Tuesday, December 27, 2005

Borscht is Forever

First Christmas has come and gone in the Baird household.

Wiat, you say, first Christmas?

Well, yeah, we celebrate both Christmases here: the Catholic and the Orthodox. It's not that my wife is particularly religious (she isn't). It's not that I am either (I am definitely not). But it sets our family apart from others and yet still allows us to participate in what everybody else is doing at the same time.

Yes, we also celebrate the New Year and the Old New Year. Schmatree, it's just plain fun.

My daughter made out like a bandit, just as you'd expect. Anything fromthe traditional stuffed animals and wooden blocks to more nouveau electronic teaching toys. She did rather well. My wife also did well with DVDs, clothing via Victoria's Secret and a piece of jewelry. I did pretty well. My wife's campaign to completely recloth me continues. My polo shirts continue a vigorous rearguard action though.

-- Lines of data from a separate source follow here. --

# Simulated properties of ScTl8FeBr12Cl2, polymorph F1 (part 1 of 6)

The nominal charges in ScTl8FeBr12Cl2 are Sc +3, Tl +1, Fe +3, Br -1 and Cl -1. A structure search gave the polymorphs and their orderings their names. “The learned potential” is the interatomic potential of that search. PET-MAD and PET-OMat are open learned potentials, and are named wherever they're used. Our DFT code, like VASP, is a plane-wave DFT code. These logs supplement a report on the compound, whose other calculations supply the inputs that aren't derived here.

F1-131, an ordering of polymorph F1, as relaxed in r²SCAN+rVV10 with no U, in fractional coordinates:
P1; a 7.122, b 13.326, c 15.805, α 90.1, β 90.2, γ 90.9
Sc 0.193 0.745 0.030
Sc 0.183 0.746 0.486
Tl 0.316 0.405 0.458
Tl 0.734 0.955 0.452
Tl 0.738 0.958 0.067
Tl 0.308 0.398 0.057
Tl 0.693 0.598 0.956
Tl 0.262 0.045 0.945
Tl 0.254 0.043 0.566
Tl 0.681 0.604 0.554
Tl 0.283 0.107 0.257
Tl 0.044 0.549 0.262
Tl 0.727 0.896 0.749
Tl 0.954 0.452 0.756
Tl 0.559 0.792 0.265
Tl 0.766 0.264 0.256
Tl 0.448 0.202 0.755
Tl 0.239 0.736 0.756
Fe 0.813 0.256 0.527
Fe 0.811 0.254 0.984
Br 0.480 0.808 0.938
Br 0.009 0.158 0.423
Br 0.985 0.843 0.921
Br 0.527 0.195 0.443
Br 0.848 0.411 0.430
Br 0.248 0.905 0.387
Br 0.267 0.904 0.127
Br 0.847 0.409 0.083
Br 0.158 0.585 0.928
Br 0.743 0.098 0.889
Br 0.752 0.099 0.624
Br 0.149 0.586 0.588
Br 0.887 0.714 0.121
Br 0.532 0.193 0.072
Br 0.621 0.364 0.887
Br 0.108 0.288 0.614
Br 0.014 0.159 0.090
Br 0.383 0.628 0.134
Br 0.102 0.285 0.896
Br 0.627 0.367 0.627
Br 0.289 0.974 0.754
Br 0.692 0.650 0.754
Br 0.712 0.022 0.259
Br 0.303 0.353 0.258
Cl 0.987 0.841 0.587
Cl 0.894 0.711 0.402
Cl 0.461 0.806 0.570
Cl 0.366 0.638 0.389
Sc has 6 Br/Cl at 2.48–2.68 Å; Tl has 7 or 8 Br/Cl at 3.13–3.84 Å (uncounted ones from 3.51); Fe has 6 Br at 2.53–2.62 Å.
By those neighbours, no two Sc share an anion; the Tl polyhedra share corners, edges and faces with one another and form a three-dimensional network; no two Fe share an anion. All the bonds between cations and anions together form a three-dimensional network.

A calculation below may use another cell or other axes, or relax the structure again.

## Magnetism of ScTl8FeBr12Cl2, polymorph F1

The report has this polymorph's magnetic study, which fixed its Hubbard U as follows.

Our DFT code, linear response in r²SCAN+U, polymorph F1, in a first state, with U in = Fe 4.0 eV, cell repeated 1×1×1
Crystal: 48 atoms, lattice volume = 1500.161 Å³
Fe (atom 6 and its equivalents): n₀ = 5.9382, χ₀ = -0.3190 eV⁻¹, χ = -0.1370 eV⁻¹, U = 4.163 eV

Our DFT code, linear response in r²SCAN+U, polymorph F1, in the lowest state of that study, with U in = Fe 4.16 eV, cell repeated 1×1×1
Crystal: 48 atoms, lattice volume = 1500.161 Å³
Fe (atom 6 and its equivalents): n₀ = 5.9344, χ₀ = -0.3155 eV⁻¹, χ = -0.1365 eV⁻¹, U = 4.156 eV

U by element, polymorph F1. The U used comes from the state before the last search, as the mean over that element's sites, and the last column is how far it moves when recalculated in that search's lowest state
element  U used (eV)  from             change (eV)
Fe       4.16         linear response  0.0

## The Hubbard U of ScTl8FeBr12Cl2, polymorph F1

Semilocal functionals spread the electrons of a partly filled d or f shell too far, because each electron partly repels itself. DFT+U adds a penalty on fractional occupations of that shell, and its strength U has to come from somewhere. Here it is calculated in two ways, in VASP 6.6.1 with r²SCAN.

The structure is state F1-1 of polymorph F1. These are its lattice vectors in Å, and its atoms with their fractional coordinates:

```
  -7.1051    0.0000   -0.0039
   0.1031    0.0000  -13.3459
   0.0000  -15.8204    0.0000
1 Cl 0.5266 0.1930 0.9408
2 Cl 0.9968 0.8449 0.4257
3 Cl 0.0032 0.1551 0.9257
4 Cl 0.4734 0.8070 0.4409
5 Sc 0.8026 0.2487 0.0245
6 Sc 0.1974 0.7513 0.5245
7 Fe 0.1882 0.7435 0.9859
8 Fe 0.8118 0.2565 0.4859
9 Br 0.1576 0.5897 0.4257
10 Br 0.7547 0.1000 0.3889
11 Br 0.7313 0.0907 0.1240
12 Br 0.1552 0.5887 0.0843
13 Br 0.8424 0.4103 0.9257
14 Br 0.2453 0.9000 0.8889
15 Br 0.2687 0.9093 0.6240
16 Br 0.8448 0.4113 0.5843
17 Br 0.1086 0.2805 0.1184
18 Br 0.4711 0.8055 0.0699
19 Br 0.3756 0.6319 0.8872
20 Br 0.8914 0.7195 0.6184
21 Br 0.0133 0.1600 0.5910
22 Br 0.1064 0.2888 0.3984
23 Br 0.9867 0.8400 0.0910
24 Br 0.6149 0.3680 0.1302
25 Br 0.8936 0.7112 0.8984
26 Br 0.5289 0.1945 0.5699
27 Br 0.3851 0.6320 0.6302
28 Br 0.6244 0.3681 0.3872
29 Br 0.7121 0.0249 0.7559
30 Br 0.3059 0.3489 0.7582
31 Br 0.2879 0.9751 0.2559
32 Br 0.6941 0.6511 0.2582
33 Tl 0.6910 0.6021 0.4584
34 Tl 0.2542 0.0468 0.4453
35 Tl 0.2651 0.0426 0.0631
36 Tl 0.6913 0.5991 0.0567
37 Tl 0.3090 0.3979 0.9584
38 Tl 0.7458 0.9532 0.9453
39 Tl 0.7349 0.9574 0.5631
40 Tl 0.3087 0.4009 0.5567
41 Tl 0.7269 0.8945 0.2644
42 Tl 0.9561 0.4520 0.2556
43 Tl 0.2731 0.1055 0.7644
44 Tl 0.0439 0.5480 0.7556
45 Tl 0.4470 0.2028 0.2597
46 Tl 0.2420 0.7363 0.2542
47 Tl 0.5530 0.7972 0.7597
48 Tl 0.7580 0.2637 0.7542
```

### The U that matches a hybrid functional

A hybrid functional removes part of the same self-interaction error as a U does, with no parameter for each element. So one way to fix U is to ask at which value r²SCAN+U leaves the same moment on the open shell as HSE06 does. That moment measures how far the shell's electrons are shared with its neighbours. All these runs have the cell of 48 atoms, a 2×1×1 k-mesh and a cutoff of 500 eV, so that they can be compared directly. The U has Dudarev's form, in which it stands for U − J. Every run starts from the orbitals at U = 4 eV, directly or through its neighbours in U, and is restarted if it doesn't settle, sometimes from free atoms. The inputs shown are excerpts, and the cycles shown are the last start's last. HSE06 has PRECFOCK = Fast. In the tables of moments, ion 7 is Fe, ion 8 is Fe.

#### r²SCAN+U at U = 0 eV

```
DAV:   9    -0.130617964822E+04    0.33767E-03   -0.23941E-03  3525   0.352E-01    0.520E-02
DAV:  10    -0.130617965083E+04   -0.26106E-05   -0.37445E-04  3060   0.121E-01
   1 F= -.13061797E+04 E0= -.13061797E+04  d E =-.933145E-20  mag=    10.0000

 magnetization (x)
# of ion       s       p       d       f       tot
    7        0.017   0.010   3.855  -0.000   3.882
    8        0.017   0.010   3.855  -0.000   3.882
```

| Spin | Highest filled level (eV) | Lowest empty level (eV) |
| --- | --- | --- |
| 1 | 0.2782 | 3.4806 |
| 2 | 0.3002 | 1.3552 |

The gap is 1.3552 − (0.3002) = 1.0550 eV.

#### r²SCAN+U at U = 2 eV

```
DAV:   9    -0.130439382096E+04    0.44865E-03   -0.45368E-03  3855   0.369E-01    0.504E-02
DAV:  10    -0.130439377843E+04    0.42538E-04   -0.38675E-04  3285   0.139E-01
   1 F= -.13043938E+04 E0= -.13043938E+04  d E =-.366766E-23  mag=    10.0000

 magnetization (x)
# of ion       s       p       d       f       tot
    7        0.018   0.011   3.973  -0.000   4.003
    8        0.018   0.011   3.973  -0.000   4.003
```

| Spin | Highest filled level (eV) | Lowest empty level (eV) |
| --- | --- | --- |
| 1 | 0.2867 | 3.4923 |
| 2 | 0.3074 | 1.7750 |

The gap is 1.7750 − (0.3074) = 1.4676 eV.

#### r²SCAN+U at U = 4 eV

```
ENCUT = 500
LASPH = True
LMAXMIX = 6
EDIFF = 4.8e-05
ISMEAR = 0
SIGMA = 0.03
ISPIN = 2
LDAU = True
LDAUTYPE = 2
LDAUL = -1 -1 2 -1 -1
LDAUU = 0 0 4 0 0
LDAUJ = 0 0 0 0 0
METAGGA = R2SCAN
ISTART = 0
ICHARG = 2
```

```
DAV:  17    -0.130278620913E+04   -0.29672E-03   -0.20960E-03  4005   0.170E-01    0.916E-02
DAV:  18    -0.130278621457E+04   -0.54361E-05   -0.73062E-05  1980   0.547E-02
   1 F= -.13027862E+04 E0= -.13027862E+04  d E =-.653217E-31  mag=    10.0006

 magnetization (x)
# of ion       s       p       d       f       tot
    7        0.019   0.013   4.079  -0.000   4.111
    8        0.019   0.013   4.079  -0.000   4.111
```

| Spin | Highest filled level (eV) | Lowest empty level (eV) |
| --- | --- | --- |
| 1 | 0.2933 | 3.4987 |
| 2 | 0.3120 | 2.0469 |

The gap is 2.0469 − (0.3120) = 1.7349 eV.

#### r²SCAN+U at U = 6 eV

```
DAV:   8    -0.130133477145E+04    0.10163E-04   -0.27278E-03  4005   0.346E-01    0.594E-02
DAV:   9    -0.130133478047E+04   -0.90206E-05   -0.19488E-04  2670   0.113E-01
   1 F= -.13013348E+04 E0= -.13013348E+04  d E =-.899913E-23  mag=    10.0000

 magnetization (x)
# of ion       s       p       d       f       tot
    7        0.021   0.014   4.180  -0.000   4.215
    8        0.021   0.014   4.180  -0.000   4.215
```

| Spin | Highest filled level (eV) | Lowest empty level (eV) |
| --- | --- | --- |
| 1 | 0.3018 | 3.5089 |
| 2 | 0.3184 | 2.2211 |

The gap is 2.2211 − (0.3184) = 1.9027 eV.

#### r²SCAN+U at U = 8 eV

```
DAV:   8    -0.130002856141E+04    0.17536E-03   -0.41966E-03  3885   0.434E-01    0.731E-02
DAV:   9    -0.130002859011E+04   -0.28697E-04   -0.41383E-04  3345   0.120E-01
   1 F= -.13000286E+04 E0= -.13000286E+04  d E =-.111287E-19  mag=    10.0000

 magnetization (x)
# of ion       s       p       d       f       tot
    7        0.022   0.016   4.280  -0.000   4.319
    8        0.022   0.016   4.280  -0.000   4.319
```

| Spin | Highest filled level (eV) | Lowest empty level (eV) |
| --- | --- | --- |
| 1 | 0.3091 | 3.5154 |
| 2 | 0.3234 | 2.4704 |

The gap is 2.4704 − (0.3234) = 2.1470 eV.

#### r²SCAN+U at U = 10 eV

```
DAV:   8    -0.129886564323E+04   -0.45471E-04   -0.21270E-03  3750   0.310E-01    0.710E-02
DAV:   9    -0.129886564097E+04    0.22606E-05   -0.22633E-04  2835   0.946E-02
   1 F= -.12988656E+04 E0= -.12988656E+04  d E =-.741519E-19  mag=    10.0000

 magnetization (x)
# of ion       s       p       d       f       tot
    7        0.024   0.019   4.377  -0.000   4.421
    8        0.024   0.019   4.377  -0.000   4.421
```

| Spin | Highest filled level (eV) | Lowest empty level (eV) |
| --- | --- | --- |
| 1 | 0.3155 | 3.5218 |
| 2 | 0.3273 | 2.8253 |

The gap is 2.8253 − (0.3273) = 2.4980 eV.

#### HSE06

```
ENCUT = 500
LASPH = True
LMAXMIX = 6
LREAL = False
EDIFF = 0.000192
ISMEAR = 0
SIGMA = 0.03
ISPIN = 2
GGA = PE
LHFCALC = True
HFSCREEN = 0.20787
ISTART = 1
ICHARG = 0
```

```
DAV:   8    -0.202561575885E+03    0.19322E-03   -0.62885E-04  2088   0.163E-01    0.391E-01
DAV:   9    -0.202561478712E+03    0.97173E-04   -0.22805E-04  1800   0.152E-01
   1 F= -.20256148E+03 E0= -.20256148E+03  d E =-.589469-116  mag=    10.0000

 magnetization (x)
# of ion       s       p       d       f       tot
    7        0.013   0.014   3.998  -0.000   4.025
    8        0.013   0.014   3.998  -0.000   4.025
```

| Spin | Highest filled level (eV) | Lowest empty level (eV) |
| --- | --- | --- |
| 1 | 0.0156 | 3.9101 |
| 2 | 0.0479 | 2.0840 |

The gap is 2.0840 − (0.0479) = 2.0361 eV.

#### Matching

The gap matches HSE06's at U = 6 + 2 × (2.0361 − 1.9027) / (2.1470 − 1.9027) = 7.09 eV. Between those runs, 0.1 eV of gap is worth 0.82 eV of U.

Fe's mean moment is 3.9980 μB in HSE06, and 3.9730 and 4.0790 at U = 2 and 4 eV. So U = 2 + 2 × (3.9980 − 3.9730) / (4.0790 − 3.9730) = 2.47 eV. Atom by atom the same working gives 2.47, 2.47, and those that match have a standard deviation of 0.00 eV. The moment changes by 0.0530 μB per eV there, so its last printed digit is worth 0.02 eV. In quadrature these give ± 0.02 eV, which is numerical only.

The open shell's moment (left) and the gap (right) in r²SCAN+U against U. The dashed lines are HSE06's values on the same cell and k-mesh.

### Linear response

The exact energy is straight between whole numbers of electrons, and a semilocal functional's is curved. DFT+U assumes that the same should hold for one shell. Linear response measures that curvature. The levels of one atom's shell are lowered by a small amount α, and the shell's electrons N are counted. With the density held the answer is χ₀ = dN/dα, which comes from the orbitals mixing anew, and in a metal also from their refilling. Once the density is self-consistent it is χ, which the electrons' repulsion has made smaller. Then U = 1/χ − 1/χ₀. In VASP the shift is LDAUTYPE = 3, whose LDAUU and LDAUJ lower the two spins' levels. It can't be joined with a U, so the state that answers is plain r²SCAN's. A meta-GGA's potential depends on the kinetic-energy density too, so that is held along with the density. The occupation matrices are held with them, which is why the bare count is read from the table of charges. Only the shifted atom's own answer is inverted, and not the matrix over all sites.

#### Fe (atom 7), in a cell of 48 atoms

The cell is the primitive one, which puts the shifted atom's nearest image 7.11 Å away, and the k-mesh is 3×2×1. The shifted atom is made a species of its own, so these outputs number the ions anew, with it as ion 1. Of the other Fe, ion 48 lies 10.57 Å from it.

The main lines of the ground state's input and its cycles, both from its last start if it needed several, the shell's occupation matrix for each spin, and the charges and moments:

The most fun, after watching my wife and daughter open their gifts, was the cooking!

I baked three pumpkin pies (from scratch) and a rhubarb pie. I also made some homemade fudge. On Christmas Day I cooked a goose and also whipped up some habenero spiced black tiger shrimp. My wife made three traditional salads (one with meat and beans; another with pickles, peas and potatoes; another one is made of beets and nuts and liberal amounts of garlic). My wife also made akroshka with buttermilk, cucumbers, and carbonated water (yup, you read that right!). Most importantly though, on Christmas Eve, Lyuda made borscht.

Growing up, my mother made - on every Christmas Eve - New England Clam Chowder. It was good. It grew into a tradition. It seems to be a family tradition for each of my siblings. My brother's family makes chowder. My two sisters apparently make chowder. We, the Bairds of Emeryville, make borscht. Obviously, this is because my wife is a Ukrainian immigrant, right? Well, yes...and no. I wanted to continue the tradition of soup on Christmas Eve: that's an important one, but I wanted to make my family branch a little unique. I don't mind us being a Baird tree, just I'd like to speciate a bit. My wife concured.

So she made borscht.

It was good. No, that's unfair. It was amazingly good. Cooked with love and spiced with the holiday. And, oh, it's not Russian borscht. It's Eastern Ukrainian Borscht. It isn't sweet is fat, fat, fat because the carrots, beets, and onions are fried in lard prior to being added to the soup. mmm. I'm glad it's all but gone and it's a pain to make. I'd prolly die happy of a heart attack from it.

My daughter tried it, btw, and LOVED it. The title of the post comes from one of the two favorite food quotes from this holiday. This one was my wife talking to me about stains and the dangers of not putting a bib on Avrora when she's eating soups and drippy things. Stains come and go, but borscht is forever.

The other quote is for another time. and another post.